[[ DOCUMENT EXCERPT, beginning ]]
This unexpected behavior was thus observed mostly for the dyes elaborated with the strongest electron-withdrawing groups. Typically, negative solvatochromism is often observed for betaine dyes and assigned to a modification of the relative electrophilicities of both the electron-pair donor and acceptor moieties with the solvent, so that irregular behaviors can be found for this family of dyes [122,123,124]. To the best of our knowledge, such a behavior has never been reported for polyaromatic electron donors. This unexpected behavior can also be tentatively assigned to the formation of pyrene-based dimers with different orientations (cross, g-like, slip or stack), the formation of aggregates of various sizes in solution, affecting the analysis of their solvatochromism. In fact, π–π stacking interactions between polyacene structures have been extensively studied in the literature [125,126,127,128,129,130,131,132,133,134,135,136]. Upon π–π stacking interactions, various orientations can be found between stacked molecules: cross, g-like, slip or stack [137]. Overall, these noncovalent interactions between molecules govern the optical properties of the resulting solutions, which comprise isolated molecules, and the concomitant presence of stacked dyes that adversely impact the rationalization of the solvatochromism [138]. In particular, the negative solvatochromism is observed for the less soluble dyes, supporting this hypothesis of the concomitant presence of isolated molecules and aggregates. Indeed, for highly soluble dyes such as Dye 1 and Dye 2, bearing small electron acceptors, a classical behavior is evidenced for these dyes. In the case of Dye 8 and Dye 9, negative solvatochromism can also be assigned to the hydrogen bond ability of the two electron acceptors (presence of NH groups), affecting the solvatochromism of these dyes. Moreover, in the case of Dye 10 and Dye 11, a negative solvatochromism is also evidenced for these two dyes, despite the alkylation of the electron acceptors.
[[ DOCUMENT EXCERPT, end ]]
#### WORK INSTRUCTION
According to the document excerpt on the solvatochromism of dyes, which four orientations can be found between stacked molecules upon π–π stacking interactions?
[[ DATA EXCERPT, beginning ]]
"O80": [6.51, 4.15, 2.55], "O82": [8.01, 12.79, 10.4], "O88": [8.55, 9.47, 10.18], "O92": [10.47, 8.61, -0.35], "O98": [5.64, 12.7, 8.53], "O103": [11.66, 6.82, 10.1], "O104": [8.32, 9.91, 6.91], "Pt105": [10.09, 8.08, 10.13]}}, {"charge": "−1", "unpaired_electrons": 0, "carriers": "on or beside the defect", "lowest_of_the_charges_tried_at_fermi_levels": "above 1.61 eV and below 2.77 eV", "formation_energy_in_r2scan_ev": 8.11, "correction_included_in_hse06_ev": 0.12, "bonds_of_the_added_Pt": "O at 2.04, O at 2.05, O at 2.08, O at 2.09 Å", "unpaired_electrons_tried_in_either_method": [0, 2], "starts": {"HSE06": 1, "r²SCAN": 12}, "largest_force_ev_per_angstrom": 0.016, "relaxed_positions_of_atoms_that_moved_over_0.15_angstrom": {"La2": [9.81, 11.47, 9.74], "La6": [0.83, 8.63, 7.66], "O43": [6.34, 4.13, 11.1], "O45": [8.61, 6.44, 12.62], "O49": [9.08, 6.93, 8.68], "O61": [1.81, 2.79, 5.8], "O67": [4.31, 12.46, 5.89], "O69": [11.83, 10.91, 8.46], "O78": [0.98, 4.22, 8.56], "O79": [11.22, 2.29, 8.13], "O82": [8.03, 12.78, 10.38], "O88": [8.48, 9.5, 10.2], "O92": [10.45, 8.67, -0.24], "O98": [5.64, 12.7, 8.52], "O103": [11.65, 6.86, 10.09], "O104": [8.34, 9.92, 6.92], "Pt105": [10.01, 8.07, 10.14]}}, {"charge": "−2", "unpaired_electrons": 1, "carriers": "on or beside the defect", "formation_energy_in_r2scan_ev": 10.39, "correction_included_in_hse06_ev": 0.3, "bonds_of_the_added_Pt": "O at 1.93, O at 1.94, La at 3.23 Å", "atoms_with_most_spin": [{"atom": "Pt105", "spin": 0.64}, {"atom": "O92", "spin": 0.18, "from_the_added_atom_angstrom": 1.9, "bonds": "Pt at 1.94, La at 2.45, La at 2.49, La at 3.05 Å"}, {"atom": "O103", "spin": 0.18, "from_the_added_atom_angstrom": 1.9, "bonds": "Pt at 1.93, La at 2.39, La at 2.64, La at 2.90 Å"}], "other_minima": [{"uncorrected_energy_over_this_in_hse06_ev": 0.44, "unpaired_electrons": 1}], "unpaired_electrons_tried_in_either_method": [1, 3], "starts": {"HSE06": 2, "r²SCAN": 17}, "largest_force_ev_per_angstrom": 0.039, "relaxed_positions_of_atoms_that_moved_over_0.15_angstrom": {"La2": [9.68, 11.43, 9.85], "La6": [0.75, 8.54, 7.72], "La9": [2.66, 11.66, 0.91], "La13":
[[ DATA EXCERPT, end ]]
#### ANSWER AREA
Cross, g-like, slip or stack.